Saturday, May 8, 2010

Chana Masala


I love Indian food.

I have a pal who goes to eat delicious Indian food with me at least once a month. My favorite dish to get is called Chana Masala, which is a spiced garbanzo (chick pea) and tomato dish with the consistency of a hearty stew or chili.


Actually, I marketed this to Tones as "Indian Chili". He liked it! I think the real name would have scared him off from trying it.

Be warned, this dish is SPICY. There are, however, ways you can reduce the spice. For example, don't use the membrane and seeds of the chili pepper used, and reduce the amount of cayenne pepper by half (or more).

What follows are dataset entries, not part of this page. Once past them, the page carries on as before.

Formula, System, Theory, Remark, Result
aqueous cleavage of the Si-O bond of Si(OH)2-O in the ring Si(OH)2O(SiH2O)3 (a cluster model of SiO2) by HF2⁻, "3 added explicit waters, c(etchant) = 1 mol/L, along the associative path", ωB97M-V/C-PCM//B3LYP-D4, this method missed its lab check, "ΔG of the reactant complex vs. separated reactants (25 °C) 12.5 kJ/mol; Gibbs free energy of the first transition state (Si-F bond formation) relative to the separated reactants at 25 °C 36.8 kJ/mol; free energy ΔG of the reaction intermediate referenced to infinitely separated reactants (adduct, 25 °C) 25.6 kJ/mol; G_rel of transition state 2 (H transfer and Si–O bond rupture, 25 °C, zero at the isolated reactants) 43.7 kJ/mol; ΔG of the product complex vs. separated reactants (25 °C) 17.1 kJ/mol"
H₃PO₄ pathway for Si–N cleavage of the SiO_xN_y model cluster Si(NHSiH₃)(OSiH₃)(OH)-NHSiH₃ in water, "3 added explicit waters, c(etchant) = 1 mol/L, along the associative path", LC-ωPBE-D3(BJ)/SMD//B3LYP-D4, this method missed its lab check, "ΔG of the reactant complex vs. separated reactants (25 °C) 24.4 kJ/mol; Gibbs free energy of the first transition state (Si-O bond formation) relative to the separated reactants at 25 °C 44.9 kJ/mol; free energy ΔG of the reaction intermediate referenced to infinitely separated reactants (adduct, 25 °C) 2.2 kJ/mol; free energy of the second transition state (Si–N bond breaking) relative to the isolated reactants at 25 °C 22.1 kJ/mol; ΔG of the product complex vs. separated reactants (25 °C) -30.6 kJ/mol"
"aqueous TiF₃-OTi(OH)₃ + HF₂⁻ reaction (Ti–O cleavage, TiO₂ cluster model)", "explicit solvation by 3 further H2O, 1 mol dm⁻³ etchant, mechanism in which the metal first coordinates the new ligand", LC-ωPBE-D3(BJ)/SMD//B3LYP-D4, "this method missed its lab check; includes the metal's uptake of water; the metal may hold too few waters; forms with a further bridge, which can be much lower, were left out", "ΔG of the reactant complex vs. separated reactants (25 °C) -21.8 kJ/mol; ΔG‡(TS1) vs. separated reactants (Ti–F formation + H transfer, 25 °C) 0.5 kJ/mol; free energy of intermediate 1 (bond not yet cleaved, new ligand other than water bound to the metal) at 25 °C with respect to the separated reactants -38.4 kJ/mol; ΔG_TS2 (Ti-F bond forming + H transfer, T = 25 °C, relative to the free reactants) -18.1 kJ/mol; Gibbs free energy of the second intermediate (bond intact, new non-water ligand on the metal) relative to the separated reactants at 25 °C -55.6 kJ/mol; relative Gibbs energy of the third transition state (hydrogen transfer, 25 °C, separated reactants = 0) -49.2 kJ/mol"
"the aqueous cleavage of the Ge-Si bond of GeH-Si at a corner of a ten-atom cage cut from silicon and capped with H, as on a (111) face, with Si elsewhere (a cluster model of SiGe) by HF2⁻", "3 further explicit waters, etchant at 1 mol/L, direct path with no adduct", ωB97M-V/C-PCM//B3LYP-D4, this method missed its lab check, "ΔG of the reactant complex vs. separated reactants (25 °C) 40.3 kJ/mol; Gibbs energy at 25 °C of the activated complex (forming Ge···F, breaking Ge···Si, transfer of H) minus that of the isolated reactants 177.0 kJ/mol; ΔG of the product complex vs. separated reactants (25 °C) 43.2 kJ/mol"
cleavage of the Si–N bond of the silicon nitride cluster model SiF₃-N(SiH₃)₂ by H₂SO₄ in aqueous solution, associative route in 1 M pre-associated etchant with 3 extra explicit solvent waters, ωB97M-V/SMD//B3LYP-D4, this method missed its lab check, "ΔG of the reactant complex vs. separated reactants (25 °C) 32.9 kJ/mol; G_rel of the 1st intermediate (adduct, T = 25 °C, referenced to separated reactants) 35.5 kJ/mol; Gibbs free energy change from the isolated reactants to the second transition state (hydrogen transfer) at 25 °C 51.4 kJ/mol; ΔG(IM2) relative to isolated reactants (adduct, T = 25 °C) 38.8 kJ/mol; Gibbs free energy of the third intermediate (adduct) relative to the separated reactants at 25 °C 23.9 kJ/mol; Gibbs energy of the fourth transition state relative to the separated reactants (Si-O forms and H transfer, 25 °C) 43.6 kJ/mol"
the aqueous oxidation of the Si-H bond of Si(OSiH3)(SiH3)2-H (a cluster model of silicon's native oxide) by H2O2, "3 further explicit waters, etchant at 1 mol/L, multistep oxidation", PBE0-D3(BJ)/SMD//B3LYP-D4, this method missed its lab check, "ΔG of the reactant complex vs. separated reactants (25 °C) 29.8 kJ/mol; free energy ΔG of the reaction intermediate referenced to infinitely separated reactants (adduct, 25 °C) 75.6 kJ/mol; relative Gibbs energy of TS2 at 25 °C (forming H-O, breaking Si-H and O-O, transferring H, separated reactants = 0) 109.5 kJ/mol; ΔG of the product complex vs. separated reactants (25 °C) -414.6 kJ/mol"
aqueous cleavage of the Si-Si bond of Si(BH3⁻)(SiH3)(OH)-SiH3 (a cluster model of silicon with boron) by HF, "3 additional explicit water molecules, 1 M etchant, direct pathway without adduct formation", DLPNO-CCSD(T)/CBS//B3LYP-D4 plus ωB97M-V/SMD solvation, this method missed its lab check, "ΔG of the reactant complex vs. separated reactants (25 °C) 21.3 kJ/mol; Gibbs energy of the first transition state relative to the separated reactants (Si-F forms, Si-Si breaks and 2 H transfers, 25 °C) 111.8 kJ/mol; relative Gibbs energy ΔG of the intermediate (bond cleaved, incoming group bound to the central atom, 25 °C, separated reactants as zero) 75.7 kJ/mol; ΔG of the product complex vs. separated reactants (25 °C) -90.1 kJ/mol"
the aqueous cleavage of the Si-O bond of Si(OH)F2-OSiH3 (a cluster model of SiO2) by water (helped by H2PO4⁻), "3 further explicit waters, etchant at 1 mol/L, associative path", ωB97M-V/C-PCM//B3LYP-D4, this method missed its lab check, "ΔG of the reactant complex vs. separated reactants (25 °C) 5.1 kJ/mol; Gibbs free energy of the first transition state (Si-O bond formation) relative to the separated reactants at 25 °C 21.4 kJ/mol; G_rel of the 1st intermediate (adduct, T = 25 °C, referenced to separated reactants) 12.8 kJ/mol; Gibbs free energy change from the isolated reactants to the second transition state (hydrogen transfer) at 25 °C 11.7 kJ/mol; ΔG(IM2) relative to isolated reactants (adduct, T = 25 °C) 8.8 kJ/mol; Gibbs free energy of the third intermediate (adduct) relative to the separated reactants at 25 °C 27.9 kJ/mol"
"Hf silicate Hf-O bond cleavage by HF (Hf(OH)₃-OSi(OH)₃ cluster, water as solvent)", "explicit solvation by 3 further H2O, 1 mol dm⁻³ etchant, mechanism in which the metal first coordinates the new ligand", ωB97M-V/C-PCM//B3LYP-D4, "this method missed its lab check; includes the metal's uptake of water; the metal may hold too few waters; forms with a further bridge, which can be much lower, were left out", "ΔG of the reactant complex vs. separated reactants (25 °C) -72.4 kJ/mol; Gibbs free energy of the first transition state (Hf-F bond formation) relative to the separated reactants at 25 °C -1.2 kJ/mol; free energy of intermediate 1 (bond not yet cleaved, new ligand other than water bound to the metal) at 25 °C with respect to the separated reactants -112.7 kJ/mol; free energy at 25 °C of the second activated complex (2 hydrogen transfers) relative to the sum of the individual reactant free energies -69.1 kJ/mol; Gibbs free energy of the second intermediate (bond intact, new non-water ligand on the metal) relative to the separated reactants at 25 °C -78.3 kJ/mol; relative Gibbs energy of TS3 (Hf-O scission, 25 °C, separated reactants = 0) -38.0 kJ/mol"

I found this recipe on one of my favorite blogs, Smitten Kitchen, and only tweaked it a little bit. It's an outstandingly easy dish to prepare, particularly now that Uncle Ben's Rice has a 90 second microwavable Basmati rice product!

Chana Masala

Serves 4

Ingredients:
1 small onion, finely diced
2 cloves garlic, minced
1 Serrano chili (or any other chili), diced
1 inch of fresh ginger, diced
1 Tbs ground coriander
2 tsp ground cumin
1/2 tsp cayenne pepper
1 tsp ground turmeric
2 tsp paprika
1 tsp garam masala
1 can whole tomatoes, diced, juices reserved
2 cans garbanzo beans, drained and rinsed
1/2 c water
Juice from 1 lemon
Salt to taste

Procedure:

1. Heat about 1 Tbs oil in a large skillet over medium-high heat. Add the onion, garlic, chili pepper and ginger. Sautee for about 5 minutes, or until tender and onions are translucent.

2. Add the spices, and stir to incorporate. STEP BACK. When the cayenne pepper is heated it can cause irritation to mucus membranes (i.e. it makes me cough). Just be careful :). Cook another 2 minutes or so on medium heat.

3. Add tomatoes and juices, garbanzo beans and water. Stir well, and simmer for about 10-15 minutes. Add the lemon juice and salt to taste.

Serve with flatbread, naan, or basmati rice.